JuliaPOMDP / BasicPOMCP.jl

The PO-UCT algorithm (aka POMCP) implemented in Julia
Other
35 stars 17 forks source link

Legal Actions during Rollout #35

Open LorenzoBonanni opened 1 year ago

LorenzoBonanni commented 1 year ago

When doing Random Rollout the action is selected among all actions of the environment without considering only legal actions.

zsunberg commented 1 year ago

If you use FORollout it should use the state-based action space.

If you use PORollout, by default it uses the NothingUpdater which doesn't pass any information in the belief to limit the action space. You can use a different updater with PORollout if you want to still use PORollout and get only the legal actions based on the belief.

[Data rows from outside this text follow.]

{"compound": "HF-induced splitting of Ga(OH)2(H2O)-NHGa(OH)2(H2O) (GaN model cluster) at its Ga–N bond under aqueous conditions", "system": "explicit solvation by 3 further H2O, 1 mol dm⁻³ etchant, mechanism in which the metal first coordinates the new ligand", "method": "ωB97M-V/SMD//B3LYP-D4", "remark": "this method missed its lab check; the metal has fewer neighbors than in many solids, so may react far more easily than its film; the metal may hold too few waters; ωB97M-V's barriers on metals are below measured ones; forms with a further bridge, which can be much lower, were left out", "activation free energy at 25 °C (largest rise from the reactants or any earlier minimum) [kJ mol⁻¹]": 53.2, "decadic logarithm of the Eyring–Polanyi rate per bond in s⁻¹ at 25 °C with etchant at 1 mol dm⁻³": 3.5}
{"compound": "Si-O bond-breaking step in wet etching of low-k SiCOH (modeled by the Si(CH3)(OH)2-OSi(OH)3 cluster) by aqueous HF2⁻", "system": "explicit solvation by 3 further H2O, 1 mol dm⁻³ etchant, associative mechanism as an alternative to the lowest route found", "method": "LC-ωPBE-D3(BJ)/SMD//B3LYP-D4", "remark": "this method missed its lab check", "activation free energy at 25 °C (largest rise from the reactants or any earlier minimum) [kJ mol⁻¹]": 64.7}
{"compound": "the aqueous cleavage of the Ge-O bond of Ge(OH)3-OGeH3 (a cluster model of GeO2) by HF with H3O⁺", "system": "3 further explicit waters, etchant at 1 mol/L, its parts already together, a second alternative to the lowest path found, associative path", "method": "PBE0-D3(BJ)/SMD//B3LYP-D4", "remark": "this method missed its lab check", "activation free energy at 25 °C (largest rise from the reactants or any earlier minimum) [kJ mol⁻¹]": 41.4}
{"compound": "the aqueous cleavage of the Si-N bond of SiF3-NH2 (a cluster model of silicon nitride) by HF with H3O⁺", "system": "3 further explicit waters, etchant at 1 mol/L, its parts already together, an alternative to the lowest path found, associative path", "method": "ωB97M-V/SMD//B3LYP-D4", "remark": "this method missed its lab check; ωB97M-V's Si-N barriers are far below those from measured etch rates", "activation free energy at 25 °C (largest rise from the reactants or any earlier minimum) [kJ mol⁻¹]": 73.7}
{"compound": "aqueous-phase scission of the tin–oxygen bond in Sn(OH)3-OSn(OH)3 (a molecular model for SnO2) by the H2PO4⁻ ion", "system": "explicit solvation by 3 further H2O, 1 mol dm⁻³ etchant, mechanism in which the metal first coordinates the new ligand", "method": "r²SCAN-D4/SMD//B3LYP-D4", "remark": "this method missed its lab check; the metal has fewer neighbors than in many solids, so may react far more easily than its film; the metal may hold too few waters; ωB97M-V's barriers on metals are below measured ones; forms with a further bridge, which can be much lower, were left out", "activation free energy at 25 °C (largest rise from the reactants or any earlier minimum) [kJ mol⁻¹]": 39.6, "decadic logarithm of the Eyring–Polanyi rate per bond in s⁻¹ at 25 °C with etchant at 1 mol dm⁻³": 5.9}
{"compound": "Si-O bond-breaking step in wet etching of low-k SiCOH (modeled by the Si(CH3)3-OSiH3 cluster) by aqueous H2F3⁻", "system": "1 M etchant, +3 explicit H2O, direct reaction, no adduct formed", "method": "r²SCAN-D4/SMD//B3LYP-D4", "remark": "this method missed its lab check", "activation free energy at 25 °C (largest rise from the reactants or any earlier minimum) [kJ mol⁻¹]": 80.4, "decadic logarithm of the Eyring–Polanyi rate per bond in s⁻¹ at 25 °C with etchant at 1 mol dm⁻³": -1.3}
{"compound": "aqueous cleavage of the Si-O bond of Si(C2H5)(OH)2-OSiH3 (a cluster model of a low-k film or a silane's monolayer) by HF with H3O⁺", "system": "3 more waters included explicitly, 1 mol dm⁻³ etchant with its components already associated, proceeds associatively", "method": "ωB97M-V/C-PCM//B3LYP-D4", "remark": "this method missed its lab check", "activation free energy at 25 °C (largest rise from the reactants or any earlier minimum) [kJ mol⁻¹]": 62.8, "log₁₀(k_TST/s⁻¹) per bond (25 °C, [preassociated etchant] = 1 M)": 1.8}
{"compound": "Al–N bond cleavage in Al(OH)2(H2O)-NHAl(OH)2(H2O) (a cluster model of AlN) by HF together with H3O⁺ in aqueous solution", "system": "3 extra explicit H2O, [preassociated etchant] = 1 M, via initial coordination of the entering group to the metal", "method": "ωB97M-V/SMD//B3LYP-D4", "remark": "this method missed its lab check; the metal has fewer neighbors than in many solids, so may react far more easily than its film; the metal may hold too few waters; ωB97M-V's barriers on metals are below measured ones; forms with a further bridge, which can be much lower, were left out", "activation free energy at 25 °C (largest rise from the reactants or any earlier minimum) [kJ mol⁻¹]": 77.0, "log₁₀(k_TST/s⁻¹) per bond (25 °C, [preassociated etchant] = 1 M)": -0.7}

LorenzoBonanni commented 1 year ago

I've tried using PORollout with DiscreteUpdater but it gives me error because it misses the extract_belief function which is available only for NothingUpdater and PreviousObservationUpdater.

here is the code I used:

using RockSample
using POMDPs
using POMDPTools
using BasicPOMCP
using Random
using ParticleFilters

rocks = [[10, 1], [11, 6], [9, 6], [2, 5]]
const n_particle = 32768 # 2^15
rand_noise_generator_for_sim = MersenneTwister(2980164632)
rand_noise_generator_seed_for_planner = MersenneTwister(941564507)
env = RockSamplePOMDP{4}(
        map_size=(12, 12),
        rocks_positions=rocks,
        sensor_efficiency=20.0,
        discount_factor=0.95,
        good_rock_reward=10.0,
        bad_rock_penalty=-10.0,
        sensor_use_penalty=0.0,
        step_penalty=0.0
    )
pf = UnweightedParticleFilter(env, n_particle, rand_noise_generator_for_sim)

solver = POMCPSolver(
    estimate_value=PORollout(
        RandomSolver( 
            rand_noise_generator_for_sim
        ),
        DiscreteUpdater(env)
    ),
    max_depth=100,
    c=1.0,
    tree_queries=n_particle,
    rng=rand_noise_generator_seed_for_planner
)
policy = solve(solver, env)
ib = initialstate(env)
a, ai = action_info(policy, ib)
zsunberg commented 1 year ago

Got it. Is there a reason you can't use FORollout? It may be possible to use PORollout, but you will have to write some more code.

LorenzoBonanni commented 1 year ago

No there isn't I was just playing around.